Updated

State investigators on Friday ended three days of private interviews with employees of a coal mine where five men were killed in an explosion, and federal officials planned to start their own closed-door interviews.

The focus of the discussions with more than two dozen employees from Kentucky Darby Mine No. 1 has been the protective seals designed to contain combustible and poisonous gases underground.

Unlike conventional seals made of concrete, the ones at the mine were made with lightweight fiberglass blocks.

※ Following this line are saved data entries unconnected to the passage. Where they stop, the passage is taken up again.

S19 0.00303 -0.00050 0.00039
S20 0.00052 0.00966 -0.00438
S21 0.00039 -0.00048 -0.00043
S22 -0.00011 0.00111 0.00097
S23 0.00033 0.00198 0.00246
S24 -0.00001 -0.00020 0.00061
S25 0.00066 0.00029 -0.00088
S26 -0.00118 0.00269 -0.00102
S27 -0.00374 0.00104 -0.00068
S28 0.00359 -0.00202 -0.00145
S29 0.00195 -0.00264 -0.00096
S30 0.00143 -0.00060 -0.00053
S31 -0.00124 0.00007 0.00013
S32 -0.00024 0.00189 0.00142
S33 -0.00055 0.00057 0.00074
S34 0.00154 -0.00005 0.00121
S35 0.00186 0.00010 -0.00377
S36 -0.00232 0.00196 0.00020
Mn1 -0.00112 -0.00059 -0.00267
Mn2 0.00108 -0.00357 0.00199
Mn3 0.00137 -0.00051 0.00080
Mn4 -0.00115 0.00243 -0.00085
Mn5 0.00080 -0.00090 -0.00015
Mn6 0.00222 -0.00773 0.00362
Mn7 -0.00141 0.00009 0.00016
Mn8 -0.00146 0.00038 0.00221

S3 moved by -0.01500 -0.00006 -0.00001
O1 0.00162 -0.00133 0.00521
O2 -0.00120 -0.00156 0.00198
O3 -0.00017 -0.00154 0.00621
O4 0.00188 0.00225 -0.00415
Si1 -0.00026 -0.00024 0.00337
Si2 -0.01554 -0.00616 -0.02401
Si3 -0.00449 0.00218 -0.00343
Si4 -0.00174 0.00522 0.00213
Si5 0.00171 0.00148 -0.00207
Si6 -0.00219 -0.00010 0.00034
Si7 -0.00036 0.00100 0.00552
Si8 0.00224 0.00118 -0.00198
Si9 0.00111 0.00266 -0.00182
Si10 -0.00002 0.00029 0.00196
Si11 0.00064 -0.00119 0.00138
Si12 -0.00411 -0.00220 0.00128
S1 0.00300 -0.00028 0.00138
S2 -0.00051 0.00190 -0.00295
S3 0.21272 -0.00347 0.01303
S4 -0.00013 0.00041 0.00026
S5 -0.02277 -0.03176 0.00812
S6 -0.16696 0.03563 -0.00074
S7 -0.00310 -0.00058 -0.00300
S8 0.00280 0.00017 -0.00042
S9 -0.00107 0.00503 0.00228
S10 0.00236 -0.00106 -0.00106
S11 0.00064 -0.00275 -0.00302
S12 -0.00023 -0.00154 0.00009
S13 -0.00100 -0.00001 -0.00062
S14 -0.00050 0.00034 0.00071
S15 0.00154 -0.00200 -0.00121
S16 0.00226 -0.00034 0.00023
S17 0.00198 -0.00019 -0.00282
S18 -0.00466 0.00250 -0.00021
S19 0.00294 -0.00108 0.00002
S20 -0.00034 0.00872 -0.00608
S21 -0.00016 -0.00028 -0.00009
S22 -0.00220 0.00094 0.00067
S23 0.00010 0.00134 0.00288
S24 0.00015 -0.00034 0.00144
S25 0.00015 -0.00005 -0.00055
S26 -0.00121 0.00243 -0.00099
S27 -0.00399 0.00025 -0.00035
S28 0.00179 -0.00430 -0.00168
S29 0.00185 -0.00272 -0.00065
S30 0.00092 -0.00016 -0.00079
S31 -0.00052 0.00016 0.00017
S32 -0.00018 0.00175 0.00097
S33 -0.00017 0.00035 0.00047
S34 0.00119 0.00009 0.00063
S35 0.00172 0.00007 -0.00303
S36 -0.00240 0.00227 0.00001
Mn1 -0.00031 0.00068 -0.00371
Mn2 0.00161 -0.00328 0.00228
Mn3 -0.00109 0.00084 -0.00199
Mn4 -0.00211 -0.00176 0.00142
Mn5 -0.00205 0.00047 -0.00101
Mn6 0.00168 -0.01018 0.00636
Mn7 -0.00134 0.00011 0.00002
Mn8 -0.00152 -0.00032 0.00162

S3 moved by 0.00214 0.01485 -0.00004
O1 -0.00016 -0.00052 0.00258
O2 -0.00088 -0.00107 0.00164
O3 -0.00008 -0.00046 0.00226
O4 0.00183 0.00214 -0.00409
Si1 -0.00299 -0.00279 0.00217
Si2 0.00289 -0.00343 -0.01053
Si3 -0.00291 0.00518 -0.02644
Si4 -0.00233 -0.00111 -0.00014
Si5 0.00173 0.00078 -0.00216
Si6 -0.00237 -0.00007 0.00072
Si7 -0.00275 0.00220 0.00054
Si8 0.00174 0.00161 -0.00199
Si9 -0.00136 0.00051 -0.00131
Si10 -0.00040 0.00048 0.00208
Si11 0.00097 -0.00044 0.00175
Si12 -0.00364 -0.00250 0.00072
S1 0.00430 -0.00004 0.00048
S2 -0.00048 0.00305 -0.00226
S3 -0.03011 -0.17500 0.04761
S4 0.00463 0.00180 0.00465
S5 0.02163 0.15167 -0.02502
S6 0.00163 0.01571 0.00349
S7 -0.00021 0.00071 0.00366
S8 0.00190 0.00322 -0.00123
S9 -0.00086 0.00461 0.00061
S10 0.00347 -0.00066 0.00332
S11 0.00107 -0.00098 -0.00227
S12 -0.00024 -0.00152 0.00002
S13 -0.00063 0.00018 -0.00095
S14 -0.00082 -0.00029 0.00025
S15 0.00158 -0.00191 -0.00105
S16 0.00279 0.00012 -0.00009
S17 0.00322 -0.00156 -0.00150
S18 -0.00445 0.00329 -0.00045
S19 0.00303 -0.00109 0.00001
S20 0.00088 0.00820 -0.00501
S21 0.00003 -0.00011 -0.00021
S22 -0.00091 0.00148 0.00094
S23 0.00023 0.00136 0.00308
S24 0.00024 -0.00045 0.00120
S25 0.00030 -0.00019 -0.00063
S26 -0.00115 0.00232 -0.00087
S27 -0.00389 0.00019 -0.00071
S28 0.00292 -0.00334 -0.00096
S29 0.00214 -0.00316 -0.00025
S30 0.00124 -0.00035 -0.00091
S31 -0.00052 0.00008 0.00041
S32 -0.00018 0.00180 0.00127
S33 -0.00082 0.00085 0.00113
S34 0.00100 -0.00045 0.00136
S35 0.00208 0.00028 -0.00238
S36 -0.00244 0.00179 0.00013
Mn1 -0.00120 0.00102 -0.00151
Mn2 0.00158 -0.00366 0.00245
Mn3 -0.00109 -0.00167 0.00181
Mn4 -0.00017 0.00120 -0.00091
Mn5 -0.00034 -0.00051 -0.00192
Mn6 0.00300 -0.00832 0.00570
Mn7 -0.00129 0.00029 -0.00067
Mn8 -0.00237 -0.00047 0.00040

S3 moved by -0.00214 -0.01485 0.00004
O1 0.00181 0.00185 -0.00073
O2 -0.00184 -0.00218 0.00246
O3 0.00060 0.00080 -0.00330
O4 0.00206 0.00312 -0.00416
Si1 0.00250 0.00144 0.00483
Si2 -0.00059 0.00355 0.01323
Si3 0.00112 -0.00290 0.02812
Si4 0.00254 0.00474 0.00304
Si5 0.00204 0.00229 -0.00159
Si6 -0.00105 -0.00057 -0.00067
Si7 -0.00001 -0.00200 0.00571
Si8 0.00089 -0.00199 0.00100
Si9 -0.00282 -0.00099 0.00176
Si10 -0.00050 -0.00043 0.00240
Si11 -0.00005 -0.00197 0.00101
Si12 -0.00274 -0.00406 0.00099
S1 0.00300 -0.00103 0.00005
S2 -0.00069 0.00101 -0.00387
S3 0.02778 0.18446 -0.04596
S4 -0.00528 0.00059 -0.00478
S5 -0.02240 -0.15930 0.02745
S6 0.00038 -0.01757 -0.00267
S7 -0.00252 -0.00072 -0.00175
S8 -0.00111 -0.00171 0.00002
S9 -0.00376 -0.00178 -0.00357
S10 0.00097 -0.00312 -0.00668
S11 0.00225 -0.00285 -0.00299
S12 -0.00038 -0.00143 -0.00003
S13 -0.00109 0.00083 0.00027
S14 -0.00042 -0.00011 0.00072
S15 0.00152 -0.00206 -0.00132
S16 0.00189 -0.00074 -0.00009
S17 0.00244 -0.00036 -0.00282
S18 -0.00516 0.00173 -0.00029
S19 0.00294 -0.00049 0.00041
S20 -0.00067 0.01014 -0.00542
S21 0.00021 -0.00066 -0.00031
S22 -0.00138 0.00061 0.00068
S23 0.00019 0.00197 0.00226
S24 -0.00009 -0.00009 0.00084
S25 0.00052 0.00043 -0.00080
S26 -0.00123 0.00281 -0.00115
S27 -0.00383 0.00109 -0.00033
S28 0.00248 -0.00295 -0.00215
S29 0.00166 -0.00218 -0.00137
S30 0.00114 -0.00042 -0.00040
S31 -0.00128 0.00015 -0.00011
S32 -0.00024 0.00184 0.00112
S33 0.00008 0.00009 0.00008
S34 0.00173 0.00048 0.00050
S35 0.00149 -0.00012 -0.00445
S36 -0.00228 0.00246 0.00009
Mn1 -0.00026 -0.00091 -0.00482
Mn2 0.00111 -0.00319 0.00181
Mn3 0.00141 0.00204 -0.00307
Mn4 -0.00303 -0.00060 0.00148
Mn5 -0.00087 0.00007 0.00079
Mn6 0.00089 -0.00954 0.00425
Mn7 -0.00146 -0.00010 0.00086
Mn8 -0.00059 0.00055 0.00345

S3 moved by 0.00460 0.00297 0.01396
O1 -0.00002 -0.00340 0.00588
O2 -0.00141 -0.00159 0.00215
O3 0.00031 0.00087 -0.00459
O4 0.00198 0.00257 -0.00408
Si1 -0.00155 -0.00189 0.00237
Si2 0.01715 0.00272 0.00658
Si3 -0.00603 -0.01082 0.00220
Si4 -0.00168 -0.00035 0.00285
Si5 0.00219 0.00140 -0.00209
Si6 -0.00167 -0.00045 -0.00005
Si7 -0.00224 -0.00068 0.00146
Si8 0.00276 0.00150 -0.00098
Si9 -0.00261 -0.00194 0.00122
Si10 -0.00043 0.00002 0.00215
Si11 0.00067 -0.00145 0.00117
Si12 -0.00355 -0.00248 0.00091
S1 0.00320 -0.00005 0.00082
S2 -0.00068 0.00192 -0.00280
S3 -0.07341 0.00744 -0.05371
S4 -0.00023 0.00192 -0.00056
S5 0.01296 0.01621 0.01716
S6 0.04422 -0.00978 0.01739
S7 0.00215 0.00159 0.00596
S8 -0.00026 0.00046 -0.00131
S9 0.00109 0.00259 0.00110
S10 0.00240 -0.00387 0.00419
S11 0.00189 -0.00160 -0.00201
S12 -0.00039 -0.00148 -0.00006
S13 -0.00071 0.00046 -0.00039
S14 -0.00114 -0.00023 0.00035
S15 0.00161 -0.00191 -0.00111
S16 0.00229 -0.00025 -0.00014
S17 0.00333 -0.00123 -0.00101
S18 -0.00498 0.00251 -0.00034
S19 0.00294 -0.00074 0.00029
S20 0.00050 0.00977 -0.00493
S21 0.00004 -0.00036 -0.00045
S22 -0.00065 0.00164 0.00074
S23 0.00015 0.00186 0.00265
S24 -0.00002 -0.00042 0.00139
S25 0.00024 0.00003 -0.00072
S26 -0.00115 0.00252 -0.00103
S27 -0.00398 0.00029 -0.00065
S28 0.00299 -0.00245 -0.00126
S29 0.00190 -0.00261 -0.00085
S30 0.00154 -0.00065 -0.00037
S31 -0.00013 0.00021 0.00021
S32 -0.00015 0.00169 0.00119
S33 -0.00041 0.00098 0.00036
S34 0.00135 0.00001 0.00133
S35 0.00214 0.00026 -0.00291
S36 -0.00233 0.00228 0.00025
Mn1 -0.00081 -0.00018 -0.00242
Mn2 0.00131 -0.00323 0.00192
Mn3 0.00146 0.00017 -0.00017
Mn4 -0.00192 0.00017 -0.00042
Mn5 -0.00025 -0.00099 -0.00178
Mn6 0.00094 -0.00894 0.00485
Mn7 -0.00162 -0.00025 0.00004
Mn8 -0.00133 0.00021 0.00207

S3 moved by -0.00460 -0.00297 -0.01396
O1 0.00178 0.00495 -0.00427
O2 -0.00132 -0.00167 0.00196
O3 0.00016 -0.00058 0.00361
O4 0.00190 0.00270 -0.00417
Si1 0.00098 0.00048 0.00464
Si2 -0.01488 -0.00283 -0.00401
Si3 0.00429 0.01340 -0.00096
Si4 0.00188 0.00395 0.00012
Si5 0.00159 0.00167 -0.00167
Si6 -0.00176 -0.00018 0.00010
Si7 -0.00047 0.00082 0.00493
Si8 -0.00019 -0.00194 0.00002
Si9 -0.00158 0.00156 -0.00079
Si10 -0.00047 0.00004 0.00233
Si11 0.00023 -0.00096 0.00159
Si12 -0.00284 -0.00412 0.00079
S1 0.00412 -0.00099 -0.00031
S2 -0.00049 0.00215 -0.00334
S3 0.07111 -0.01117 0.05922
S4 -0.00041 0.00046 0.00053
S5 -0.01322 -0.01116 -0.01875
S6 -0.04252 0.00843 -0.01614
S7 -0.00489 -0.00154 -0.00404
S8 0.00101 0.00107 0.00008
S9 -0.00594 0.00013 -0.00425
S10 0.00201 0.00001 -0.00712
S11 0.00156 -0.00224 -0.00324
S12 -0.00023 -0.00147 0.00005
S13 -0.00101 0.00055 -0.00027
S14 -0.00009 -0.00017 0.00063
S15 0.00149 -0.00207 -0.00127
S16 0.00239 -0.00036 -0.00004
S17 0.00232 -0.00065 -0.00332
S18 -0.00463 0.00251 -0.00041
S19 0.00302 -0.00084 0.00012
S20 -0.00030 0.00861 -0.00552
S21 0.00020 -0.00041 -0.00007
S22 -0.00168 0.00039 0.00091
S23 0.00028 0.00146 0.00268
S24 0.00017 -0.00011 0.00063
S25 0.00058 0.00021 -0.00072
S26 -0.00124 0.00260 -0.00098
S27 -0.00374 0.00101 -0.00038
S28 0.00240 -0.00385 -0.00188
S29 0.00191 -0.00274 -0.00076
S30 0.00080 -0.00012 -0.00094
S31 -0.00171 0.00003 0.00008
S32 -0.00027 0.00196 0.00121
S33 -0.00030 -0.00004 0.00084
S34 0.00139 0.00003 0.00052
S35 0.00145 -0.00010 -0.00392
S36 -0.00240 0.00197 -0.00004
Mn1 -0.00063 0.00026 -0.00398
Mn2 0.00138 -0.00362 0.00235
Mn3 -0.00114 0.00019 -0.00110
Mn4 -0.00134 0.00043 0.00103
Mn5 -0.00094 0.00053 0.00066
Mn6 0.00296 -0.00891 0.00511
Mn7 -0.00112 0.00045 0.00015
Mn8 -0.00165 -0.00014 0.00178

S4 moved by 0.01500 0.00006 0.00001
O1 0.03349 0.02067 -0.01066
O2 -0.00153 0.00109 0.00088
O3 -0.00006 -0.00035 0.00052
O4 0.00163 0.00228 -0.00360
Si1 0.00893 0.00362 0.00962
Si2 -0.00067 -0.00091 -0.00229
Si3 0.15757 -0.03051 0.00546
Si4 0.00179 -0.00021 0.00433
Si5 0.00841 -0.00596 -0.00375
Si6 -0.00424 -0.00065 0.00225
Si7 -0.00107 0.00035 0.00285
Si8 -0.00507 -0.01067 0.00807
Si9 -0.00114 0.00022 0.00001
Si10 -0.00311 0.00184 0.00472
Si11 0.00071 -0.00137 0.00052
Si12 -0.00317 -0.00295 0.00013
S1 0.00342 -0.00053 0.00000
S2 -0.00148 0.00137 -0.00419
S3 -0.00155 0.00373 0.00206
S4 -0.26387 -0.01167 -0.01484
S5 0.01184 -0.00284 0.00864
S6 0.00332 -0.00204 0.00287
S7 0.00003 0.00102 0.00020
S8 0.00588 0.00069 -0.00967
S9 -0.00117 0.00171 -0.00043
S10 0.00944 -0.01045 -0.00664
S11 0.00107 -0.00068 -0.00418
S12 -0.00100 -0.00115 0.00084
S13 0.00029 0.00018 -0.00054
S14 -0.00079 -0.00006 0.00001
S15 0.00175 -0.00117 -0.00015
S16 -0.00157 0.00046 0.00054
S17 0.00274 -0.00109 -0.00190
S18 0.00195 0.01578 0.00493
S19 0.00467 -0.00253 -0.00033
S20 0.00029 0.00923 -0.00493
S21 0.00111 -0.00038 -0.00019
S22 -0.00178 0.00091 0.00091
S23 0.00005 0.00156 0.00237
S24 -0.00029 0.00027 -0.00041
S25 0.00352 0.00125 -0.00239
S26 -0.00019 0.00159 -0.00152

Officials have said they believe the May 20 explosion was fueled by methane gas and that the seals did not withstand the blast.

Stacy "Scooter" Huff, a shuttlecar operator who was interviewed Friday, said he was questioned about the adequacy of the seals, but told the investigators that he didn't know anything about them.

"I didn't help them make them or nothing," Huff said after the interview.

Workers who three months ago helped construct the seals have said they didn't receive any training on how to make them and that the lightweight fiberglass blocks broke easily or was already cracked.

Tony Bledsoe, a mine technician at Darby, helped build one of the seals that was damaged by the blast. "That's the first seal I've ever been to build," he said Thursday.

"I've doubted them before, but they're MSHA approved," said Bledsoe, referring to the U.S. Mine Safety and Health Administration.

The federal agency has issued a moratorium on the unconventional seals in all mines.

Family members of miners killed in the blast protested the closed-door meetings after state officials refused to allow family representatives to attend the interviews and ask the witnesses questions.

The Darby mine has been closed since the explosion. Preliminary reports showed three miners died from carbon monoxide poisoning, while two were killed by the heat and explosion. A sixth miner survived by crawling out of the mine.